• Extract provided:
__________________________________________________

2.2    Other Definitions.  In addition to the above definitions, certain words and phrases used in the Plan and any Agreement may be defined elsewhere in the Plan or in such Agreement.

 

ARTICLE III

COMMON STOCK

 

3.1    Number of Shares.  The number of Shares which may be issued or sold or for which Options, Stock Appreciation Rights, or Performance Shares may be granted under the Plan shall be 26,000,000 Shares (after adjustment for the 1994 2-for-1 stock split), subject to the provisions of Sections 3.2 and 3.3 of the Plan. Such Shares may be authorized but unissued Shares, Shares held in the treasury, or both.

 

3.2    Reusage.  If an Option or Stock Appreciation Right expires or is terminated, surrendered, or canceled without having been fully exercised, if Restricted Stock or Performance Shares are forfeited, or if any other grant results in any Shares not being issued, the Shares covered by such Option or Stock Appreciation Right, grant of Restricted Stock, Performance Shares or other grant, as the case may be, shall again be available for use under the Plan.

 

3.3    Adjustments.  If there is any change in the Common Stock of the Company by reason of any stock dividend, spin-off,  split-up, spin-out, recapitalization, merger, consolidation, reorganization, combination or exchange of Shares, the number of Stock Appreciation Rights and number and class of shares available for Options and grants of Restricted Stock, Performance Shares and Other Stock Based Awards and the number of Shares subject to outstanding Options, Stock Appreciation Rights, grants of Restricted Stock and Performance Shares, and Other Stock Based Awards, and the price thereof, as applicable, shall be appropriately adjusted by the Committee.

 

ARTICLE IV

ELIGIBILITY

 

The Participants and the Benefits they receive under the Plan shall be determined solely by the Committee. In making its determinations, the Committee shall consider past, present and expected future contributions of Employees and Participants to the Employer.

__________________________________________________

• Tasks to perform:
• A. Using the extract from the stock plan, decide whether each statement below agrees with it. Reply yes or no for each and quote the deciding words.
(i) Shares used under the Plan can only be Shares held in the treasury.
(ii) Shares covered by an Option that is canceled without having been fully exercised become available again under the Plan.
(iii) The Committee alone determines who the Participants are.
• B. List the section headings that follow the numbers 2.2, 3.1, 3.2 and 3.3 in the extract from the stock plan.
• C. Answer these questions from the extract from the stock plan.
(i) Besides elsewhere in the Plan, where may certain words and phrases be defined?
(ii) What number of Shares does section 3.1 give?
(iii) Whose past, present and expected future contributions must the Committee consider?

• Data extract:
__________________________________________________

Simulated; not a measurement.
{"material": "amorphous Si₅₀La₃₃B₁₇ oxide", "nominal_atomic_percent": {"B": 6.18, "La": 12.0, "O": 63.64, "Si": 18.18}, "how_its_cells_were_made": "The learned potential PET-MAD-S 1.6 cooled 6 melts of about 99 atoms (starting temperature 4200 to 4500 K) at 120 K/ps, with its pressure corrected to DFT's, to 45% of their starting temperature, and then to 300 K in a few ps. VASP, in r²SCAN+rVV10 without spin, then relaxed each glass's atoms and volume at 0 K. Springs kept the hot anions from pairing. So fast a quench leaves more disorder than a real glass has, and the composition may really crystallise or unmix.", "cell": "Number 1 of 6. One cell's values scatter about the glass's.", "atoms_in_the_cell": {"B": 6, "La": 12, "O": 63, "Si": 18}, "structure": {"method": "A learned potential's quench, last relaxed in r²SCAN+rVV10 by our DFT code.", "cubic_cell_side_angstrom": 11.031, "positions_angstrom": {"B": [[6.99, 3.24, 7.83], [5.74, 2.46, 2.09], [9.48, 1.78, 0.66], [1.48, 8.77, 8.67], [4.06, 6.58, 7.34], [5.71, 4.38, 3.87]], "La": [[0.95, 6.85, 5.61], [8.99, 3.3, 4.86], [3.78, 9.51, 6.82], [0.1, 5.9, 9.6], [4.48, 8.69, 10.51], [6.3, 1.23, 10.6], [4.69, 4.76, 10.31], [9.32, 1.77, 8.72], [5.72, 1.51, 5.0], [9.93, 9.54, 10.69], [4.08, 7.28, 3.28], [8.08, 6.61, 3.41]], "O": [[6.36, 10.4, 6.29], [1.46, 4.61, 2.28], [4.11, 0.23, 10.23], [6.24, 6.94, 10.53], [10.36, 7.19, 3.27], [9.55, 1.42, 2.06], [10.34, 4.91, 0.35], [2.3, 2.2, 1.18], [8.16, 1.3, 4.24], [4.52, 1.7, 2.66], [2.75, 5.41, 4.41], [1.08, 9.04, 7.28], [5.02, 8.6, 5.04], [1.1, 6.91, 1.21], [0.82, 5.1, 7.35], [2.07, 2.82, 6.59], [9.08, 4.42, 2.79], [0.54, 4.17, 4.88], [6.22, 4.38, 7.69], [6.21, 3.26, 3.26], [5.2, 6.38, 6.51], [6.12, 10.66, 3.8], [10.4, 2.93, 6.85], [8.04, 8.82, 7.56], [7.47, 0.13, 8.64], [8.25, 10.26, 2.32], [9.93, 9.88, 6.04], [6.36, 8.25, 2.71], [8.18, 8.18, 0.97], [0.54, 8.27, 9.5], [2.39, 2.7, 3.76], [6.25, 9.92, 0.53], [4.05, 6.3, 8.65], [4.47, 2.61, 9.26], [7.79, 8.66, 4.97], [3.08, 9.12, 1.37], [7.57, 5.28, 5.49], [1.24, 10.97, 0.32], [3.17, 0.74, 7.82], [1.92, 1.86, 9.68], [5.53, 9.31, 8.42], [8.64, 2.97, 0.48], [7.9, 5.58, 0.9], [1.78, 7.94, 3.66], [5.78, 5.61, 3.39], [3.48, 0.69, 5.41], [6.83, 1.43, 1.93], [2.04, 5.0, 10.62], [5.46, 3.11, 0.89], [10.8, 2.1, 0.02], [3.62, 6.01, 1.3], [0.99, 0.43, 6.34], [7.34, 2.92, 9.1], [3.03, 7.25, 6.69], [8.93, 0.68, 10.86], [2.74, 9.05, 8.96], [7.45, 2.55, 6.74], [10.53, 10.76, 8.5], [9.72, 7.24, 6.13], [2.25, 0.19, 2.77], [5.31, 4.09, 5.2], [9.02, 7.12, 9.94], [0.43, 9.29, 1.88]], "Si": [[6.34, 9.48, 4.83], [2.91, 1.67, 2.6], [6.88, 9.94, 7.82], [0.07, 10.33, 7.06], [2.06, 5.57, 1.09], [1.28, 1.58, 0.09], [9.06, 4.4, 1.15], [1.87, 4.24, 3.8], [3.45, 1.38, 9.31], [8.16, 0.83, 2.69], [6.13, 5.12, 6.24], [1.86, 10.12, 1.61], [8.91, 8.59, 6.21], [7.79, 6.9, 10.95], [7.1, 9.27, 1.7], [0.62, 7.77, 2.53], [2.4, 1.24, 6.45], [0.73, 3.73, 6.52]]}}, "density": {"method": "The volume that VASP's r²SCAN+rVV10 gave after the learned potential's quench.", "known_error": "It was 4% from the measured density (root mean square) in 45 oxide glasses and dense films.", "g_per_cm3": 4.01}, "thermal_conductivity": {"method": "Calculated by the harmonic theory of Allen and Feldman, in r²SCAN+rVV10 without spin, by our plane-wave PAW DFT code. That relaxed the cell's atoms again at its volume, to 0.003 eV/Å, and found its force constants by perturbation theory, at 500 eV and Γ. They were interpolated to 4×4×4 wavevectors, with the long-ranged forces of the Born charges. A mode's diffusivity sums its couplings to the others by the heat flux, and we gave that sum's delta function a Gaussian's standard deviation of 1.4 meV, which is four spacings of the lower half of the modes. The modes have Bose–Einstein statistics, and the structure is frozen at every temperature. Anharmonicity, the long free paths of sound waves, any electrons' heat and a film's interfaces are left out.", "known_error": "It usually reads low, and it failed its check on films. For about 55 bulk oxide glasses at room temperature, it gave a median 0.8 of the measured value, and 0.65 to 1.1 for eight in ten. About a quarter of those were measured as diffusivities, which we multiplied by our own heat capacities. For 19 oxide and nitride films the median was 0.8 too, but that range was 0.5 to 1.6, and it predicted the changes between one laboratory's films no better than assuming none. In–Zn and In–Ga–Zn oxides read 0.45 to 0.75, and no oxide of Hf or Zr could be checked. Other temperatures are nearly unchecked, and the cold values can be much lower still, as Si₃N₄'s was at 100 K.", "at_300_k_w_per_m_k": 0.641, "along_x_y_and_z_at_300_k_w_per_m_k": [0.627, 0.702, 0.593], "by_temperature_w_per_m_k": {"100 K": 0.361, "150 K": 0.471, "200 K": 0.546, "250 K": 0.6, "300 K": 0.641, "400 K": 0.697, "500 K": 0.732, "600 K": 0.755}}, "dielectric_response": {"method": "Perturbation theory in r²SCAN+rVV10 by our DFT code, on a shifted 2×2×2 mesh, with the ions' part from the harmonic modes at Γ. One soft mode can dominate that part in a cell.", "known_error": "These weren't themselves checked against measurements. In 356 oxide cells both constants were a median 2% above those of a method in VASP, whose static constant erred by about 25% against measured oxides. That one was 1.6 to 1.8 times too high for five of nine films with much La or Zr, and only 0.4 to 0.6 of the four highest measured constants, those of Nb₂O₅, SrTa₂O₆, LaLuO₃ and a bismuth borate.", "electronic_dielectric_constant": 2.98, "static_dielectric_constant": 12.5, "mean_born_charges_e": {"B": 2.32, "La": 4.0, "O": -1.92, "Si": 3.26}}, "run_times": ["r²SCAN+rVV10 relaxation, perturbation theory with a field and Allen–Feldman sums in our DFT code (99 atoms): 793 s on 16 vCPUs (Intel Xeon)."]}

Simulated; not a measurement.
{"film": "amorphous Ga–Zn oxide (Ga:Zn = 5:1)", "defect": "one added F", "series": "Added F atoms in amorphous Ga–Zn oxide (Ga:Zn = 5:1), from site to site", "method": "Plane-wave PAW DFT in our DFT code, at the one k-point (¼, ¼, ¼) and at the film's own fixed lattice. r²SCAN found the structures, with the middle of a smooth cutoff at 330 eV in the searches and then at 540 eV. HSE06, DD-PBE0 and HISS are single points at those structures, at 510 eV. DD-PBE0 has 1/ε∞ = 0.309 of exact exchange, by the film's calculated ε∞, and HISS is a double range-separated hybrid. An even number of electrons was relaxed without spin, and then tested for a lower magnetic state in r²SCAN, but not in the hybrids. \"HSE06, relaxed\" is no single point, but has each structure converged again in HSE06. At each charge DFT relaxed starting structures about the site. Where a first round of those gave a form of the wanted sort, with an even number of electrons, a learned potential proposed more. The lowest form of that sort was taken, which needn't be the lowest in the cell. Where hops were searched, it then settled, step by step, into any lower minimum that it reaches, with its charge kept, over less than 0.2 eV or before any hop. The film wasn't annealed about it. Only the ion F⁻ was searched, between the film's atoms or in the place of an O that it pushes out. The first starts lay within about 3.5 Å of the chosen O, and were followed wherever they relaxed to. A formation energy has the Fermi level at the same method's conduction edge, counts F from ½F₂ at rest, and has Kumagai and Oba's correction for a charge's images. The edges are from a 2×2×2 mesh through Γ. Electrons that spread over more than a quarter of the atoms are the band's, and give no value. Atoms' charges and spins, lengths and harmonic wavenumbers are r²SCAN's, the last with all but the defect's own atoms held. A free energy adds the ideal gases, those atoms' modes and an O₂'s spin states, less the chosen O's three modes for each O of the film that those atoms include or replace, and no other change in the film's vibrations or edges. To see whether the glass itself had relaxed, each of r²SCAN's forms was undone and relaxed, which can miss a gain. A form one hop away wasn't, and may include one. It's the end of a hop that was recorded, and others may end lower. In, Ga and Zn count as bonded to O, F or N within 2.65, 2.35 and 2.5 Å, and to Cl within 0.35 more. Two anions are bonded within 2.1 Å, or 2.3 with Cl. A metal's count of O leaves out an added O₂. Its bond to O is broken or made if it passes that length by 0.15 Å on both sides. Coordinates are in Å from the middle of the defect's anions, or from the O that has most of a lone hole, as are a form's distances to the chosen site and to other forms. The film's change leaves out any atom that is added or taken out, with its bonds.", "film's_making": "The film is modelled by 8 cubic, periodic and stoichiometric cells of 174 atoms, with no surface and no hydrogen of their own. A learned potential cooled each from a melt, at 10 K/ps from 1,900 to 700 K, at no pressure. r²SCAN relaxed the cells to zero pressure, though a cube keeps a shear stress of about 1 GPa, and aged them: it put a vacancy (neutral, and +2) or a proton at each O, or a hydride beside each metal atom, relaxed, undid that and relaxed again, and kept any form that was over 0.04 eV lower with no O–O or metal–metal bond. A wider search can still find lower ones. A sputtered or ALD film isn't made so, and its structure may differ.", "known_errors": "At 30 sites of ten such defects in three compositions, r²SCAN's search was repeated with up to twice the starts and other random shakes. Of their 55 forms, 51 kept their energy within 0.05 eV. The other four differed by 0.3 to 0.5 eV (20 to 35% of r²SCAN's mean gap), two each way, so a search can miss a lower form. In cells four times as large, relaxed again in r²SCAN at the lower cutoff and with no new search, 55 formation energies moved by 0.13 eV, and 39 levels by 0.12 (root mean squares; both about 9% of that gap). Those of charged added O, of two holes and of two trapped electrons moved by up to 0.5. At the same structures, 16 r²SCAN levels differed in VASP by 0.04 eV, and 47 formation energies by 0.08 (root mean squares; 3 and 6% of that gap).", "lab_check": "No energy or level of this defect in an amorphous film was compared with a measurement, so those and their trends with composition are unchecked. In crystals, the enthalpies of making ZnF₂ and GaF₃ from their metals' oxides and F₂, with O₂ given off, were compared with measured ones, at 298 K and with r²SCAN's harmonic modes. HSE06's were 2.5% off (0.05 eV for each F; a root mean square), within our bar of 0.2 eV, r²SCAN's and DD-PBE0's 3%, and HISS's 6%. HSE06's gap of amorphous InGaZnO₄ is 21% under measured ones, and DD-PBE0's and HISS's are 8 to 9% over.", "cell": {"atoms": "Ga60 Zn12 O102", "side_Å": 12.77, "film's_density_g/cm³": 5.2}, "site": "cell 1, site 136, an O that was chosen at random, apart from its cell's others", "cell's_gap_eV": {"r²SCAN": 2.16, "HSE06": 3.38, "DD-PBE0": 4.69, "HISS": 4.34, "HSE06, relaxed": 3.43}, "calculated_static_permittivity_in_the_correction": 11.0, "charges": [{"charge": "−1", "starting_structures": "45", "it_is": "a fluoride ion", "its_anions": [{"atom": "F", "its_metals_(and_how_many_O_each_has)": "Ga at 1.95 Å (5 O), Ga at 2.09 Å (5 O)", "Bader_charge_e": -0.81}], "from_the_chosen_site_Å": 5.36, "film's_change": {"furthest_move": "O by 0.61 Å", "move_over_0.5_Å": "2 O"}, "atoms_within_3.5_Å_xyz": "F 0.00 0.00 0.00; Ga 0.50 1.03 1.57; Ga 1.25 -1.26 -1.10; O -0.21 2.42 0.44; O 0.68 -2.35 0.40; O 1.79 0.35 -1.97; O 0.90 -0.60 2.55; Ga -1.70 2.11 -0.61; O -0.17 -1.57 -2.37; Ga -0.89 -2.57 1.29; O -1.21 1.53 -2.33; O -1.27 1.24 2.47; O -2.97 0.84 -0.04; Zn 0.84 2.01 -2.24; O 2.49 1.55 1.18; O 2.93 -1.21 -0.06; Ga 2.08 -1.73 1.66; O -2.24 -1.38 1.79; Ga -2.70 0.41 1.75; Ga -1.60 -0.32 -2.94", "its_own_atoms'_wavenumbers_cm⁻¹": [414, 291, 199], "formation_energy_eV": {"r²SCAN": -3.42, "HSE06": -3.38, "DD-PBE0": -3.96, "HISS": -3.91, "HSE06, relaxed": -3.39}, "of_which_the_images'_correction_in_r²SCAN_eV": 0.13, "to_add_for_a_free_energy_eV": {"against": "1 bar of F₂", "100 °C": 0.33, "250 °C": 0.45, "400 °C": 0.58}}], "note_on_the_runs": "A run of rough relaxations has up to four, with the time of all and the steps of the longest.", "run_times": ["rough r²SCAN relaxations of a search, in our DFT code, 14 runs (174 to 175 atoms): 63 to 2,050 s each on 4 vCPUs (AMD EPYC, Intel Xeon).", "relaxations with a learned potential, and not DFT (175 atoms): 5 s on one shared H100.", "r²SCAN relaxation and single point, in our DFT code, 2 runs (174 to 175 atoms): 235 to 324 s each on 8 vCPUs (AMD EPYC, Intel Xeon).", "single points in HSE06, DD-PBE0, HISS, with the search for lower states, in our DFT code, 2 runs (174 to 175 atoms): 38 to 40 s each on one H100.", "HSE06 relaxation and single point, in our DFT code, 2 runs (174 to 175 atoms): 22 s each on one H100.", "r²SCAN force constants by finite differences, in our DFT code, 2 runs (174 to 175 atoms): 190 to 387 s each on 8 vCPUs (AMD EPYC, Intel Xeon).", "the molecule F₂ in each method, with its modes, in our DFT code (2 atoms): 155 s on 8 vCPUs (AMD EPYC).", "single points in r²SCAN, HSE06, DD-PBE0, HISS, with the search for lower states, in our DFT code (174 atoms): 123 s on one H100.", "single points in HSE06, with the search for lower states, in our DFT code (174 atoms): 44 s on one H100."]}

__________________________________________________

• Task-by-task outputs:
• A.
(i) No: "Such Shares may be authorized but unissued Shares, Shares held in the treasury, or both."
(ii) Yes: "shall again be available for use under the Plan"
(iii) Yes: "shall be determined solely by the Committee"

• B.
- Other Definitions
- Number of Shares
- Reusage
- Adjustments

• C.
(i) In the Agreement in which they are used.
(ii) 26,000,000 Shares (after adjustment for the 1994 2-for-1 stock split), subject to the provisions of Sections 3.2 and 3.3 of the Plan.
(iii) Those of Employees and Participants.